It was a Tuesday afternoon in May in the year of the winter that went too far. A friend and I decided a night of ice fishing was in order. With winter gear, rain gear, and a snow machine we headed South from Fairbanks on the Richardson Highway to Fielding Lake.
We observed a fair number of migratory birds on the way. Osprey, northern harriers, Harlan’s hawks, pintails, trumpeter swans, and a couple Canada geese. I expected more or wished for more because all the birds have been held up down south due to this late spring.

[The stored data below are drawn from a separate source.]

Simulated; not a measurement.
{"formula": "Ba2Cu3O4F2", "space_group": "I4/mmm", "property": "effective masses", "method": {"name": "r²SCAN without spin–orbit coupling or phonons, as the bare bands' conductivity masses, averaged over each edge's carriers at 300 K", "program": "The DFT code and BoltzTraP2 26.3.1", "known_error": "We have no test on magnets, whose masses depend strongly on the functional."}, "notes": ["A carrier's mass is the harmonic mean over directions.", "The distance to the next band is the least at one k-point, among the states within 0.1 eV of the edge.", "The masses are averaged over magnetic domains.", "A density-of-states mass is that of one band with both spins which would hold as many carriers.", "The moments are held in their order, which a real crystal may have lost at 300 K. Another order, even of nearly the same energy, can halve or double a heavy mass.", "Values are capped at 50 mₑ. A heavier mass is only rough, and the interpolation's noise can make it far too light.", "Coordinates of k are in the reciprocal axes of the conventional cell.", "The remaining notes are on the crystal's structure and ground state.", "r²SCAN can choose the wrong magnetic order, or give one to a crystal that really has none."], "caution": "Some of these results are doubtful; see the notes after them.", "structure": {"cell": {"a": 5.458, "c": 10.837}, "sites": [["Ba", "4e", 0, 0, 0.3186], ["Cu", "2a", 0, 0, 0], ["Cu", "4c", 0, 0.5, 0], ["O", "8h", 0.2477, 0.2477, 0], ["F", "4d", 0, 0.5, 0.25]], "relaxed_in": "r²SCAN", "starting_structure": "a calculated one from the Open Quantum Materials Database"}, "values": {"electron_mass_mₑ": 1.1, "electron_masses_by_direction_mₑ": {"in the ab plane": 0.76, "along c": "over 50"}, "electron_density_of_states_mass_mₑ": 2.3, "effective_density_of_conduction_states_at_300_K_per_cm3": 8.5e+19, "conduction_bottom_at": "zone-boundary point k = (0.5, 0.5, 0.5)", "distance_to_the_next_conduction_band_of_its_spin_eV": 0.6, "distance_to_the_conduction_bottom_of_the_other_spin_eV": 0.03, "hole_mass_mₑ": 1.4, "hole_masses_by_direction_mₑ": {"in the ab plane": 0.96, "along c": "over 50"}, "hole_density_of_states_mass_mₑ": 2.3, "effective_density_of_valence_states_at_300_K_per_cm3": 8.8e+19, "valence_top_at": "zone-boundary point k = (0, 0, 1)", "distance_to_the_next_valence_band_of_its_spin_eV": 0.98, "distance_to_the_valence_top_of_the_other_spin_eV": 0.59}, "ground_state": {"method": "r²SCAN", "program": "dft", "energy_above_hull_meV_per_atom": 39, "magnetic_order": "ferrimagnetic", "kind_of_order_is_decided_in_this_method": false}, "notes_on_the_results": {"notes": ["Electrons, whose edge lies at the zone-boundary point k = (0.5, 0.5, 0.5): 0.76 mₑ in the ab plane and 300 along c, with a harmonic mean of 1.14. Their density-of-states mass, that of one band with both spins which would hold as many carriers as all their valleys do, is 2.26 mₑ. At the edge's own wavevector, the next band of its spin lies 3.81 eV higher. Among the states within 0.1 eV of the edge, that vertical distance falls to about 0.60 eV. The other spin's edge lies about 0.03 eV higher.", "Holes, whose edge lies at the zone-boundary point k = (0, 0, 1): 0.96 mₑ in the ab plane and 6800 along c, with a harmonic mean of 1.45. Their density-of-states mass, that of one band with both spins which would hold as many carriers as all their valleys do, is 2.31 mₑ. At the edge's own wavevector, the next band of its spin lies 1.09 eV lower. Among the states within 0.1 eV of the edge, that vertical distance falls to about 0.98 eV. The other spin's edge lies about 0.59 eV lower.", "The gap of these bands, 0.21 eV, is well under HSE06's, 2.49, but HSE06 can overstate the gaps of such compounds, so either may be the nearer.", "The remaining notes are on the crystal's structure and ground state.", "The magnetic order is undecided, since the lowest states are too close to rank with confidence.", "Without a U, the gap in r²SCAN of a compound with moments on an open d shell can be several times too narrow."]}, "run_times": {"this_property": ["r²SCAN single point with band energies, 5 runs (11 atoms, 256 k-points, spin-polarised): from 16 s (bands at 65 k-points) to 57 s (bands at 320 k-points) on 16 vCPUs (AMD EPYC), summing to 3.3 min.", "BoltzTraP2, band interpolation and Boltzmann transport (11 atoms, 3 bands, 568 irreducible k-points): 5 s on 4 vCPUs (AMD EPYC).", "Together these used 53 vCPU-minutes."]}}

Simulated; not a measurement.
{"molecule": "Ir(allyl)(CO)2", "what": "The cross section and rate for the ionisation of (allyl)dicarbonyliridium by electrons, with its polarisability, in the gas", "formula": "C5H5IrO2", "ligands": {"allyl": "allyl", "CO": "carbonyl"}, "about": "Each species is calculated as one molecule in vacuum, in its lowest form found. Molecules are chosen to fill series, and some have never been made.", "series": ["The ions of M(allyl)(CO)2, in the gas", "The ions of Ir(CO)2X, in the gas", "The ions of Ir(allyl)(CO)ₙ, in the gas"], "method": {"structure": "The lowest form found of the neutral, a singlet, from starts that the learned potential OrbMol-v2 proposed. It was relaxed in ωB97X-D3(BJ), in PySCF.", "cross_section": "The binary-encounter-Bethe (BEB) model of Kim and Rudd (Phys. Rev. A 50, 3954), a formula with no fitted constant, on the binding and kinetic energies of Hartree–Fock orbitals from PySCF 2.15.1. Those are in def2-TZVP. The highest level is moved to ωB97M-V's vertical ionisation energy, and the others keep Hartree–Fock's, which are often too deep. The rates depend strongly on those levels, so they're rougher than the peak. It's the total over all the ions that a collision gives, but leaves out excitation followed by autoionisation. Atoms beyond Ne have that basis uncontracted, and SBKJC core potentials, after Huo and Kim (Chem. Phys. Lett. 319, 576). Ionisation from those cores is left out. With a transition metal, Hartree–Fock can settle in another electronic state than DFT's, which wasn't tested for here. Where a repeat of such a molecule found another state, the peak moved by up to 14%.", "dipole_and_polarisability": "ωB97M-V without its VV10 term, in PySCF, with all electrons in x2c-TZVPPall and diffuse functions. The polarisability is the electronic part alone, from the dipole in small static fields."}, "checks_against_measurements": ["On 1 measured peak cross section of a transition metal's compound, BEB is off by 0.30 Å² (2.0%), but that is too few to judge.", "The rates, and the cross sections away from the peak, aren't checked.", "On 16 measured polarisabilities (of hydrides, halides, three metallocenes and OsO4), ωB97M-V is off by a mean of 0.31 Å³ (3.6%), which passes the limit of 6% that was set beforehand, as do its trends. It had no case like this one, so this counts as unchecked."], "vertical_ionisation_energy_eV": {"ωB97M-V": 8.02, "PBE0-D3(BJ)": 8.13, "r²SCAN-D4": 8.22, "B2GP-PLYP-D3(BJ)": 8.37}, "Hartree–Fock_orbitals_[binding_eV,kinetic_eV,electrons]": [[9.3, 49.1, 2, "moved to the ionisation energy"], [10.0, 34.0, 2], [10.3, 54.4, 4], [10.9, 52.4, 2], [12.7, 33.6, 2], [15.0, 31.7, 4], [16.6, 32.7, 2], [17.2, 52.3, 6], [17.5, 49.2, 2], [18.1, 52.4, 2], [18.4, 34.9, 2], [18.9, 45.3, 2], [21.3, 34.6, 2], [21.8, 68.3, 2], [22.2, 60.8, 2], [25.5, 37.9, 2], [30.2, 39.2, 2], [40.7, 77.3, 4], [66.1, 59.8, 6], [113.5, 45.6, 2], [307.7, 436.0, 10], [561.8, 794.4, 4]], "BEB_cross_section_Å²": {"10 eV": 0.336, "12 eV": 1.31, "15 eV": 3.01, "20 eV": 6.29, "30 eV": 11.9, "50 eV": 16.8, "70 eV": 18.1, "100 eV": 18.0, "200 eV": 14.8, "500 eV": 8.92, "1000 eV": 5.47}, "its_peak": {"eV": 81, "Å²": 18.2}, "BEB_rate_coefficient_for_Maxwellian_electrons_m³_per_s": {"kT = 2 eV": {"value": 6.6e-16, "with_the_methods'_highest_and_lowest_ionisation_energies": [5.9e-16, 6.6e-16]}, "kT = 3 eV": {"value": 4.4e-15, "with_the_methods'_highest_and_lowest_ionisation_energies": [4.1e-15, 4.4e-15]}, "kT = 5 eV": {"value": 2.5e-14, "with_the_methods'_highest_and_lowest_ionisation_energies": [2.4e-14, 2.5e-14]}, "kT = 10 eV": {"value": 1.2e-13, "with_the_methods'_highest_and_lowest_ionisation_energies": [1.2e-13, 1.2e-13]}}, "in_ωB97M-V": {"dipole_moment_D": 2.6, "mean_polarisability_Å³": 15.4}, "atoms_in_ωB97X-D3(BJ)_Å": "Ir 0.000 0.000 0.000; C 1.259 -0.861 1.574; C 2.036 -0.691 0.401; C 1.601 -1.247 -0.829; H 1.537 -0.307 2.474; H 0.746 -1.816 1.749; H 2.794 0.101 0.381; H 1.114 -2.231 -0.835; H 2.137 -0.984 -1.744; C -1.220 0.901 1.116; O -1.945 1.444 1.817; C -0.831 0.458 -1.627; O -1.313 0.725 -2.630", "run_times": ["ωB97X-D3(BJ) relaxations of a neutral species, with its vibrations, and its single points in four functionals and with spin–orbit coupling, and its ions at that structure, its Hartree–Fock orbitals and its dipole in small fields, in PySCF (13 atoms): 1,108 s on 8 vCPUs (AMD EPYC)."]}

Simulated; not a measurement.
{"formula": "GaAl7N8", "space_group": "Cm", "property": "point defect", "of": {"defect": "Si on Al's site", "site": ["Al", "4b", 0.2511, 0.2502, 0.5007]}, "method": {"name": "HSE06 supercell at one k-point, with the atoms relaxed from where r²SCAN left them after a search in PBEsol, and corrected for its size, with r²SCAN's changes of energy in a larger supercell of 128 atoms", "program": "VASP 6.6.1, with our DFT code for the band gap and the permittivities, and pydefect 0.10.1 for the correction", "known_error": "Twenty donors' levels were 0.13 eV from measured ones on average, but the eight deeper than 0.1 eV were 0.3 off and the worst 1.2; those tests had no larger supercell and no relaxation in the hybrid."}, "notes": ["A DX centre isn't ruled out, since the search has missed that deep state of charge −1 in other such donors. Only the nearest neighbours are listed, so longer bonds may be left out. An element's sites are numbered in the order in which the structure lists them.", "The remaining notes are on the crystal's structure and ground state.", "The gap in r²SCAN is typically 20 to 30% too narrow, by our tests."], "caution": "Some of these results are doubtful; see the notes after them.", "structure": {"cell": {"a": 10.018, "b": 6.231, "c": 7.364, "beta": 132.88}, "sites": [["Ga", "2a", 0, 0, 0], ["Al", "2a", 0.0854, 0, 0.6667], ["Al", "2a", 0.5012, 0, 0.0005], ["Al", "2a", 0.5827, 0, 0.666], ["Al", "4b", 0.2511, 0.2502, 0.5007], ["Al", "4b", 0.3348, 0.2494, 0.1681], ["N", "2a", 0.3109, 0, 0.0007], ["N", "2a", 0.3929, 0, 0.6667], ["N", "2a", 0.8053, 0, 1], ["N", "2a", 0.8928, 0, 0.6602], ["N", "4b", 0.0613, 0.2506, 0.5007], ["N", "4b", 0.1471, 0.2547, 0.1709]], "relaxed_in": "r²SCAN", "starting_structure": "an ordered model of a disordered alloy, made by putting other elements into a structure from the Materials Project or the Crystallography Open Database and relaxing it with the learned potential PET-OMat"}, "values": {"host_band_gap_eV": 5.23, "stable_charges": [1, 0], "further_charges_may_be_stable": true, "transition_levels": [{"charges": "+1/0", "above_valence_band_eV": 5.17, "below_conduction_band_eV": 0.06, "kind": "shallow donor"}]}, "ground_state": {"method": "r²SCAN", "program": "our DFT code", "energy_above_hull_meV_per_atom": 3, "magnetic_order": "none"}, "notes_on_the_results": {"notes": ["Charges from +1 to −1 were calculated, in a supercell of 64 atoms whose images lie 9.6 Å apart. There, at one mean-value k-point, away from Γ, VASP relaxed 37 defect structures with PBEsol, and then, with r²SCAN, the best at each charge that the defect held. A relaxation stops, often at its first step in the second functional, once it is predicted to gain under 4 meV more in the first or 8 meV in the second, and that gain is counted. One that runs out of steps may have up to 50 meV left. The size correction (after Kumagai and Oba) uses a static permittivity of 7.9 to 9.2 by axis. Each of three sites of Al had its own search through the charges. The numbers here are for the site Al4, on which the defect costs least in r²SCAN, to within 0.05 eV, at a charge of 0. Of the five sites that Al has, only three were calculated.", "VASP then relaxed the perfect cell and three of the defect's structures in HSE06, on the same lattice. The perfect cell's atoms moved by up to 0.01 Å, which gained 0.01 eV, and the defect's structures were given the same moves beforehand. The valence-band top is the perfect cell's highest level, moved by r²SCAN's step from its k-point to the true top, and the gap of 5.2 eV is HSE06's by our DFT code.", "With r²SCAN, VASP also relaxed the states that are stable or nearly so in a larger supercell, of 128 atoms whose images lie 11.8 Å apart, and corrected them likewise. That changed their energies by +0.01 eV at +1 and +0.01 eV at 0. HSE06 wasn't run in that cell, and its energies at those charges are given the same changes.", "As the Fermi level rises through the gap, the defect's charge goes from +1 to 0. (+1/0) is shallow: no deeper state of its electron was found, and a hydrogen-like model with a calculated band mass of 0.3 free-electron masses binds it by roughly 0.059 eV. No negative state was found to be stable in the gap (but no starting structure put a second electron into the first one's distortion).", "Counting from the valence-band top, the study from r²SCAN's energies, in the same gap, has (+1/0) at 5.13 eV. That study's energy at a charge of 0 isn't plain r²SCAN's, whose self-interaction tends to spread a carrier. The trapped electron's energy is taken from its orbital, as calculated in the same structure without that carrier. Not all of that study's levels are settled.", "At a charge of +1, it has 4 N at 1.77 Å, where Al had 4 N at 1.89 Å.", "The defect's own relaxation in HSE06 gained 0.00 eV at +1, 0.02 eV at 0 and 0.01 eV at −1.", "The levels on the other sites are only for information, and are from r²SCAN's energies in the first supercell, counted from HSE06's valence-band top. On Al5 it costs 0.04 eV more in mid-gap, and has (+1/0) at 5.16 eV. On Al1 it costs 0.07 eV more in mid-gap, and has (+1/0) at 5.12 eV.", "A shallow level's depth isn't the hybrid's own, since the model takes its mass and permittivity from the study in r²SCAN. HSE06 often makes so wide a gap too narrow, by a few tenths of an eV or, in the widest, by over 2 eV, so levels may lie further from one edge or both than is given, and one just inside the true gap may be missed."]}, "run_times": {"this_property": ["Our DFT code, r²SCAN single point (16 atoms, 63 k-points): 11 s on 4 vCPUs (Intel Xeon Platinum 8259CL).", "Our DFT code, HSE06 single point (16 atoms, 32 k-points): 27 s on 16 vCPUs (Intel Xeon).", "Our DFT code, r²SCAN single point with band energies (16 atoms, 108 k-points, bands at 4 k-points): 22 s on 4 vCPUs (Intel Xeon Platinum 8259CL).", "Our DFT code, r²SCAN DFPT Γ-point phonons, permittivity and Born charges with their ground state (16 atoms, 63 k-points, 63-point k-mesh for the density and further k-points of its own for the field's response): 81 s on 4 vCPUs (Intel Xeon 6975P-C).", "pydefect, finite-size charge corrections, 52 runs: 1 to 4 s each on 4 vCPUs (AMD EPYC), summing to 1.9 min.", "Its runs, timed or not, include those on the perfect crystal, and the semilocal search for the defect's structures."]}}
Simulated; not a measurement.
{"formula": "Ca10Al6Ge9", "space_group": "R-3m", "property": "pair of antisites", "of": {"defect": "Al and Ca on each other's sites", "charge": 0}, "method": {"name": "r²SCAN supercell, relaxed in a fixed cell", "program": "dft", "known_error": "It wasn't checked against measurement; in our tests larger cells changed it by up to 0.52 eV, and may change it by more where the two atoms aren't neighbours or leave their sites."}, "notes": ["Two nearby atoms of unlike elements, from among Al, Ca and Ge, were exchanged in a supercell of 100 atoms that repeats every 13.9 Å, and all atoms were relaxed in the fixed cell.", "Only the neutral defect was calculated, though in a crystal with a gap a charged one may cost less.", "An element's sites are numbered in the order in which the structure lists them."], "caution": "The crystal's structure or ground state is in some doubt; see the notes after the results.", "structure": {"cell": {"a": 13.879, "c": 21.024}, "sites": [["Ca", "3a", 0, 0, 0], ["Ca", "3b", 0, 0, 0.5], ["Ca", "18f", 0.2917, 0, 0], ["Ca", "18g", 0.2916, 0, 0.5], ["Ca", "18h", 0.098, 0.902, 0.2464], ["Al", "18h", 0.0705, 0.9295, 0.6445], ["Al", "18h", 0.096, 0.904, 0.8733], ["Ge", "18h", 0.1065, 0.8935, 0.0978], ["Ge", "18h", 0.1082, 0.8918, 0.4038], ["Ge", "18h", 0.1344, 0.8656, 0.7558]], "relaxed_in": "r²SCAN", "starting_structure": "a calculated one from the Materials Project"}, "values": {"energy_to_exchange_two_nearby_atoms_eV": 1.52}, "ground_state": {"method": "r²SCAN", "program": "dft", "energy_above_hull_meV_per_atom": 0, "magnetic_order": "none"}, "notes_on_the_results": {"notes": ["The cheapest pair that stays exchanged is Al1–Ca5 (3.11 Å), whose exchange takes 1.52 eV.", "The mean distance to the atoms that were nearest to each site goes from 2.60 to 2.85 Å with Ca on Al1's site (3 Ge, which end at 2.79 to 2.95 Å) and from 3.04 to 3.07 Å with Al on Ca5's site (1 Ca, 1 Al and 4 Ge, which end at 2.65 to 4.03 Å). Those atoms are each site's nearest before the swap, and needn't be so afterwards. The distances that shorten by 0.4 Å or more, to under 3.6 Å, are 1 Al–Ge from 3.32 to 2.60 Å, 1 Ca–Ge from 4.08 to 3.23 Å, 1 Al–Ge from 3.08 to 2.65 Å and 1 Al–Ca from 3.80 to 3.38 Å. In all, 1 Al and 1 Ca move by 0.7 to 0.9 Å.", "The crystal's gap in r²SCAN is 0.16 eV, and the swap leaves no level deep in it, and no free electrons or holes.", "A learned potential (PET-OMat) gave DFT its first guesses, and found no other low minimum by pushing the atoms around this pair, leaving aside any in which it goes back. Also relaxed: Al2–Ca5 (3.43 Å), 0.21 eV higher; Al1–Ca4 (4.07 Å), 0.21 eV higher; Al1–Ge2 (2.50 Å), 0.24 eV higher; Al1–Ge3 (2.80 Å), 0.40 eV higher; Al2–Ge3 (2.64 Å), 0.41 eV higher; Al2–Ge3 (2.60 Å), 0.42 eV higher; Al1–Ca3 (3.50 Å), 0.44 eV higher; Al2–Ge1 (2.52 Å), 0.62 eV higher; Al2–Ca1 (3.53 Å), 0.63 eV higher; Al1–Ge1 (4.08 Å), 0.67 eV higher; Al2–Ca4 (3.46 Å), 0.69 eV higher; Al2–Ca3 (3.55 Å), 0.72 eV higher; and 8 more. Ca5–Ge3 (2.89 Å), Ca5–Ge2 (3.32 Å), Ca5–Ge1 (3.13 Å), Ca4–Ge1 (3.16 Å), Ca2–Ge2 (3.30 Å) and Ca1–Ge1 (3.28 Å) don't count, since on relaxing one of the two atoms goes back to its own site. Further pairs were relaxed only with that potential, which puts Al2–Ca2 (7.19 Å), Al1–Ca1 (6.34 Å), Ca5–Ge2 (3.08 Å) and 14 more higher, though it can misrank them, but can't rule out Ca5–Ge1 (5.56 Å) and Ca4–Ge1 (6.43 Å).", "The remaining notes are on the crystal's structure and ground state.", "In r²SCAN, a gap as narrow as this crystal's is often half the real one, or less."]}, "run_times": {"this_property": ["The learned potential PET-OMat, relaxations of a supercell with an antisite pair, 2 runs (100 atoms): 2.3 min (9 defect positions) and 3.1 min (37 defect positions) on 16 vCPUs (AMD EPYC).", "r²SCAN relaxation in a fixed cell, 36 runs (100 atoms, 9 k-points): from 1.9 min (7 steps) to 11 min (spin-polarised, 6 steps) on 16 vCPUs (Intel Xeon), summing to 2.9 h.", "r²SCAN single point, 63 runs: from 18 s (50 atoms, 18 k-points) to 12 min (100 atoms, 9 k-points, spin-polarised) on 16 vCPUs, summing to 4.6 h.", "Together these used 123 vCPU-hours.", "Its runs, timed or not, include those on the perfect crystal."]}}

As we head up into the Alaska Range, the Delta River flows north just to the west of us. Bruce spots a canid about 100 yards from the road. I get some glass on it and see it a lone wolves loping away from us but constantly stopping and looking back. A cool and unique sighting that you don’t get everyday.
We arrived at the entrance to the Fielding Lake recreation area around 8 pm.
Ready to make the run to the lake…..
After settling in we decided to go drill a hole and wet some lines to catch some lake trout. No luck. The auger would not start. Augers always run. They are simple. Not today. Bruce worked tirelessly for hours on it but nothing came of it.
The next morning we tried again to get the auger running but no luck. Time to take a tour. We jumped on the machine and headed between the high points in the above photo. Ultimately we wound up above this photo on the right.
On the way up we spotted some caribou tracks
Me in the mountains
We decided to keep walking into this little snow field. Temperatures were soaring into the high 40’s.
And this little set of tracks makes it all worth while. Fresh wolf tracks. Based on the conditions of the snow this wolf’s tracks moved, these could only be a couple of hours old at best.
On the way down we spot more tracks. And what could this be?
The not even remotely elusive Alaska state bird, the willow ptarmigan.
Ah, finally some photos of charismatic mega fauna! I know I am all talk and no photo most of the time. At first I thought this was a cow and calf but…
the cow on the right approached as I took the photos. These appeared to be two generations of her offspring. Seeing two generations of moose with a cow is not very common but has been observed by others. We saw 11 more moose before we got home that night.
Back at the outlet of the lake I saw trumpeter swans, Barrow’s goldeneye, pintails, mallards, red-breasted mergansers, and mew gulls. A trip to the outlet also meant it was time to pack up and leave.
A porcupine along the highway.
A refill of fresh mountain water to take home.
One shot looking back just North of Delta. That’s where we just were.